By Dan Griffiths
BBC News, Beijing
The future of the war-torn region of Darfur is likely to be decided thousands of kilometres away from Sudan. But not at the United Nations in New York, or in Washington.
The situation in Darfur has long caused alarm abroad
This time it is China that holds the key - a reminder of Beijing's growing global influence.
China and Sudan have long had strong political, economic and military ties.
Chinese leaders have traditionally resisted international pressure to use that clout to bring peace to Darfur. But in the past few months there have been signs of a change in Beijing's approach to Sudan.
So, is this really a new beginning or just a public-relations exercise designed to placate China's critics?
China and Sudan have a relationship that goes back decades, and the booming Chinese economy has strengthened those ties.
Beijing is now one of Sudan's main investors and trading partners. It has spent millions of dollars investing in Sudan's oil infrastructure. Khartoum now exports close to 500,000 barrels of oil per day with much of that going to China.
Celebrities such as actress Mia Farrow are piling on the pressure
China also has a long history of selling weapons and arms to Sudan. In fact, earlier this year Beijing offered to increase military co-operation with Khartoum.
So China has been reluctant to pressure Sudan over Darfur - fearing it might undermine the close relationship with Khartoum.
Beijing has even used its veto at the UN Security Council to block moves to impose sanctions on Sudan unless it stops the fighting in Darfur.
But in recent months international pressure on Beijing has been growing.
More than 100 US legislators signed a letter calling on Beijing to take immediate action to stop the violence in Darfur.
The London-based human rights organisation, Amnesty International, claimed that China was selling weapons to Sudan in violation of a UN arms embargo.
Hollywood stars like Stephen Spielberg and Mia Farrow have voiced their concerns about China's role in Sudan.
And human rights activists have called on countries to boycott the Beijing Olympics in 2008 because of China's close relationship with Sudan.
A change of heart?
On the surface, China appears to have got the point. This month Beijing appointed its first ever envoy for African affairs.
Liu Guijin is an experienced diplomat who knows Africa well, having served as ambassador to both Zimbabwe and South Africa. His work is expected to focus on Darfur.
China is having an increasingly large impact on Africa's economy
In April, China urged Sudan in unusually strong terms to show greater flexibility on the UN peace plan for Darfur.
Beijing has also announced it would send nearly 300 military engineers to help international peacekeeping forces in Darfur.
All that is a change from China's traditional foreign policy stance of not interfering in the internal affairs of another country.
So what's going on?
China wants to be seen as a responsible player on the world stage with a diplomatic stature to match its growing economic might.
Growing international criticism on Sudan could dent that strategy.
But there is another reason as well.
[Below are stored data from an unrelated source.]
With GGA-PBEsol, we obtain for Ni<sub>4</sub>PtMnFe<sub>2</sub> (space group Pmm2, No. 25) (remark: not the ground state) a theoretical density of 10.72 g/cm^3, a mean NN distance of 2.486 Å, an a-axis lattice constant of 3.576 Å, a cell parameter along the b axis of 3.592 Å, a unit-cell edge length c of 7.190 Å and a mean distance d<sub>avg</sub> of the 12 nearest atoms from the Mn site of 2.557 Å.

DFT results

HfTe (P-6m2), (11-20) surface plane, 7.4 Å thick film | hybrid DFT (HSE06) | VBM depth below vacuum 3.63 eV
PdRbCsSe2 (Imm2), (010) surface plane, 11.4 Å thick film | HSE12 | theoretical bandgap energy 1.32 eV
WMoS2Se2 (P-6m2), Cr substituting for W (next to 6 S), 1 in 6 | r2SCAN+rVV10 | lattice parameter along the a axis 3.229 angstrom | lattice constant c 25.47 angstrom | average distance from the impurity site to the 6 nearest atoms 2.347 angstrom | volume change per atom -0.827 %
MnB2 (P6/mmm) | hybrid DFT (HSE06) | density of states N(E) averaged over approximately EF ± 0.4 eV 0.064 states/eV per atom | maximum spin magnetic moment on a single atom 3.257 μB; vs measured: ordered moment = 2.6 μB (for Mn, 77 K)
Pd7B3 (P63mc), neutral Pd vacancy (site 3 of 3), 40-atom cell, Pd-rich | DFT (PBEsol) | E_form 1.57 eV
Al2Ga3In2Sb7 (Imm2), neutral point defect Al(i), 28-atom cell, μi = μi(pure element) | rev-vdW-DF2 (remark: doubtful: it includes the strain energy of another functional's geometry) | E_form 1.80 eV
InK3Br4 (I4/mmm) | r2SCAN-L | direction-averaged hole mass mh (harmonic mean) 0.452 m_e
stibnite Sb2S3 (Pnma) | r2SCAN50 | theoretical widest band gap in the vicinity of the Fermi level 3.757 eV | theoretical energy gap between occupied and unoccupied states 3.757 eV; vs measured: band gap = 1.7 eV (antimonite)
Pb2ScBa3O9 (P-3m1), neutral point defect V(Ba) (site 2 of 2), cell size N_atoms = 30 | DFT (LDA) | density of states N(E) averaged over approximately EF ± 0.4 eV 0.861 states/eV per atom
Li3FrS2 (P-3m1) | DFT (PBEsol) | median of the optical transition energies 5.662 eV
YLa4Ca (P4/mmm) | DFT (r2SCAN) | ΔEf 0.03 eV per atom
Co2TaTi (P4/mmm), (110) surface plane, 8.0 Å thick film | HSEsol | theoretical bandgap energy 0.00 eV
InAg6Sb (P4/mmm), neutral point defect V(Sb), cell size N_atoms = 32 | DFT (PBEsol) | density of states N(E) averaged over approximately EF ± 0.4 eV 0.275 states/eV per atom
W3Mo (C2/m) | vdW-DF3-opt2 | density of states N(E) averaged over approximately EF ± 0.4 eV 0.538 states/eV per atom
Pd2GdO4 (I41/a), neutral point defect V(Gd), 28-atom cell, μi = μi(pure element) | DFT (PBEsol) | E_form 11.61 eV
Ge3N4 (I41/amd), point defect B(Ge) (4-fold site), substitution level 1/12 | DFT (PBEsol) | substitution energy E_sub 1.97 eV
Zr5HfSi3 (Amm2) | DFT (PBEsol) | cell volume per atom 19.1 Å³ per atom
1T-SnSe2 (P-3m1), point defect Pd(Sn), substitution level 1/9 | PET-OMat-S (machine-learned potential) (remark: doubtful: it includes the strain energy of another functional's geometry) | substitution energy E_sub 0.14 eV
In2Ag7Au3 (P3m1), point defect Pb(Ag) (site 1 of 7), substitution level 1/28 | N12 (remark: doubtful: the cells may differ in a second way, such as a distortion that only some of them made, so their differences needn't come from the stated change) | density of states N(E) averaged over approximately EF ± 0.4 eV 0.328 states/eV per atom
GaRh2La2 (Cmce), (110) surface plane, 7.6 Å thick film | hybrid DFT (HSE06) | work function Φ 3.04 eV
HfPd4In3 (I4/mmm) | DFT (r2SCAN) (remark: doubtful: the k-mesh, or the interpolation on it, may be too coarse) | density of states N(E) averaged over approximately EF ± 0.4 eV 0.306 states/eV per atom
Al3Ni5 (Cmmm) | DFT (r2SCAN) | ΔEf -0.56 eV per atom
InCuPd2 (P4/mmm) | DFT (r2SCAN) | density of states N(E) averaged over approximately EF ± 0.4 eV 0.237 states/eV per atom
Mo2W4Nb5Ta (I4mm) | MACE-MPA-0 (machine-learned potential) | polycrystalline transverse sound velocity 2.524 km/s | Debye temperature from elastic constants 329.1 K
Q: What does PBEsol give for Mg2ZnCd3O6 [No. 8]?
A: The ΔHf is -1.66 eV per atom.

Task: estimate the MS2 result for BaPbGe2 [No. 12] (remark: doubtful: it includes the strain energy of another functional's geometry).
Answer: ΔHf -0.30 eV per atom

Task: estimate the PBEsol result for ordered Zr2In0.5Ga0.5 [No. 187] (remark: doubtful: it includes the strain energy of another functional's geometry).
Answer: ΔHf -0.37 eV per atom

Q: What does PBEsol give for a sheet of MoW3Se2Te6?
A: The ΔHf is -0.20 eV per atom.

Q: What does PBEsol give for W5Re2 [No. 12]?
A: The ΔHf is 0.08 eV per atom.

Task: estimate the PBE+D3(BJ) result for HfZrSe2Te2 [Pm].
Answer: ΔHf -1.10 eV per atom

Task: estimate the PBEsol result for ordered Mg0.5Zn0.5O [No. 123].
Answer: ΔHf -2.21 eV per atom

Task: estimate the LDA result for Ga4SbAs3 [P-43m].
Answer: ΔHf -0.26 eV per atom

Task: estimate the MACE-MPA-0 (machine-learned potential) result for PdNiSi2 [No. 26].
Answer: ΔHf -0.52 eV per atom

Q: What does r²SCAN+D3(BJ) give for ordered In0.25Ga0.75Se0.5S0.5 [No. 156] (remark: doubtful: it includes the strain energy of another functional's geometry)?
A: The ΔHf is -0.73 eV per atom.

Task: estimate the PBE result for Co2HfSi2 [No. 139] (remark: doubtful: it includes the strain energy of another functional's geometry).
Answer: ΔHf -0.73 eV per atom

Task: estimate the optB86b-vdW result for TiZr3S8 [R-3m].
Answer: ΔHf -1.65 eV per atom

Q: What does PBEsol give for antifluorite Li2S?
A: The ΔHf is -1.35 eV per atom.
When it is measured, the formation enthalpy is -441.4 kJ/mol (298 K).

Q: What does PET-OMAD-S (machine-learned potential) give for Hf2ZrTa3N6 [No. 189]?
A: The ΔHf is -1.62 eV per atom.

Task: estimate the PBE result for ordered AlAs0.25P0.5Sb0.25 [No. 8].
Answer: ΔHf -0.44 eV per atom

Q: What does SevenNet-0 (machine-learned potential) give for Ca3MgOF6 [No. 31]?
A: The ΔHf is -3.59 eV per atom.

When Ti_i⁰ in TiAlCuS4 (Imma) (vs. pure elements, 28 atoms/cell) is calculated with DFT-HSE06 (remark: doubtful: it includes the strain energy of another functional's geometry), the defect formation energy is -0.16 eV.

PBEsol predicts that sulfur substituting for phosphorus in tetragonal BaPt$_2$P (No. 141) (1 in 8) has an electronic density of states near the Fermi level (within about 0.4 eV) of 0.327 states/eV per atom. HSE06 gives a film, in (100) orientation, of HfZrCoAs (about 10 Å thick (on the ordered crystal's own axes)) a WF of 4.0 eV.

China does not want anything to impact on the Olympic Games in 2008. Talk of a boycott is the last thing that Chinese politicians want to hear.
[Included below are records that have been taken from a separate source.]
First-principles data

At the DFT-HSE06 level, Ba2HIO6 (Cm, no. 8) shows a computed minimum direct band gap of 4.24 eV, a computed energy gap including spin-orbit interaction of 4.25 eV and a computed smallest same-k valence-to-conduction gap with SOC of 4.25 eV.
According to DFT-HSE06, gold plutonium chloride (Au2PuCl6) (C2/c, no. 15) has a computed minimum direct band gap of 0.34 eV.
At the DFT-HSE06 level, cesium cerium tin bromide (CsCeSn2Br8) (P-1, no. 2) shows a computed minimum direct band gap of 3.87 eV.
According to DFT-HSE06, rubidium uranium neptunium sulfide (Rb3UNp3S8) (R-3m, no. 166) has a computed minimum direct band gap of 1.35 eV.
At the DFT-HSE06 level, SrHgRe2O8 (C2/m) shows a computed minimum direct band gap of 3.33 eV, a computed energy gap including spin-orbit interaction of 3.31 eV and a computed smallest same-k valence-to-conduction gap with SOC of 3.31 eV.
According to DFT-HSE06, Ca3Fe3(AsO4)4 (P21/c, no. 14) has a computed minimum direct band gap of 3.06 eV.
At the DFT-HSE06 level, potassium thallium protactinium chloride (KTlPaCl6) (P-31c, no. 163) shows a computed minimum direct band gap of 3.40 eV.
According to r²SCAN+U, bismuth cobalt oxide (BiCo3O8) (C2/m, no. 12) has a computed minimum direct band gap of 1.54 eV and a computed energy gap including spin-orbit interaction of 1.35 eV.
At the DFT-HSE06 level, Ba6Sb2AsN (P21/c) shows a computed minimum direct band gap of 1.37 eV, a computed energy gap including spin-orbit interaction of 1.35 eV and a computed smallest same-k valence-to-conduction gap with SOC of 1.35 eV.
According to DFT-HSE06, Zn2Sn3O8 (P63mc) has a computed minimum direct band gap of 3.31 eV, a computed energy gap including spin-orbit interaction of 3.24 eV and a computed smallest same-k valence-to-conduction gap with SOC of 3.31 eV.
At the DFT-HSE06 level, MgCd3O4 (Cmmm) shows a computed minimum direct band gap of 1.33 eV and a computed energy gap including spin-orbit interaction of 1.32 eV.
At the DFT-HSE06 level, AgAlSeS (Cc, no. 9) shows a computed minimum direct band gap of 2.69 eV and a computed energy gap including spin-orbit interaction of 2.67 eV.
ScAl2B6 (P6/mmm), neutral B vacancy, 54-atom cell by PBEsol => density of states within about 0.4 eV of the Fermi level 0.196 states/eV per atom
BaAu2GaSi (Cmme), Pd substituting for Au (4-fold site), 1 in 12 by HSE06 => substitution energy -0.72 eV
Ti7VC2N6 (P1) by SOGGA => density of states within about 0.4 eV of the Fermi level 0.405 states/eV per atom
HfAuAl (F-43m), neutral Al-on-Au antisite defect, supercell of 48 atoms by WC (remark: doubtful: the moment doesn't fit the electron count, so bands are partly filled on this k-mesh) => net spin moment of the cell 1.012 μB, largest spin moment on one atom 0.084 μB
Fe, (0001) film, about 8 Å thick, with In for the outermost Fe by HSE06 (remark: doubtful) => work function 2.81 eV
Mg4ScTi3Rh4Pt4 (P-42m) by r²SCAN => formation energy -0.89 eV per atom
Heusler NbCo2Al (Fm-3m), Mg substituting for Co, 1 in 16 by vdW-DF2 => density of states within about 0.4 eV of the Fermi level 0.510 states/eV per atom, spin polarisation near the Fermi level 6.54 %, net spin moment of the cell 14.95 μB, largest spin moment on one atom 1.082 μB
Zr5Pb3Se (P63/mcm), Se-site P, 1 out of 4 by PET-OMat-S (machine-learned potential) => substitution energy -0.46 eV
GeTiSe3 (R-3), isolated sheet, 2-layer slab by r2SCAN+rVV10 => net magnetic moment 0.00 μB per atom
TiTa5Nb2 (I4/mmm) by r²SCAN => lattice constant a 6.591 Å, lattice constant c 6.598 Å
Rb3Tl3Cl2Br4 (Cm) by PET-OMat-S (machine-learned potential) => formation energy -1.50 eV per atom
SrGe2As2, neutral Ge monovacancy in a sheet, 35-atom supercell, referenced to the pure elements by r²SCAN => formation energy 1.17 eV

But at the same time China does not want to lose its relationship with Sudan.
So it is attempting a delicate balancing act - trying to manage the expectations of the international community while maintaining close ties with Khartoum.
China's leaders are pretty conservative in their outlook. They will not want to perform a major foreign policy u-turn, but these small moves are a sign that they are willing to be increasingly flexible in their approach towards the crisis in Darfur.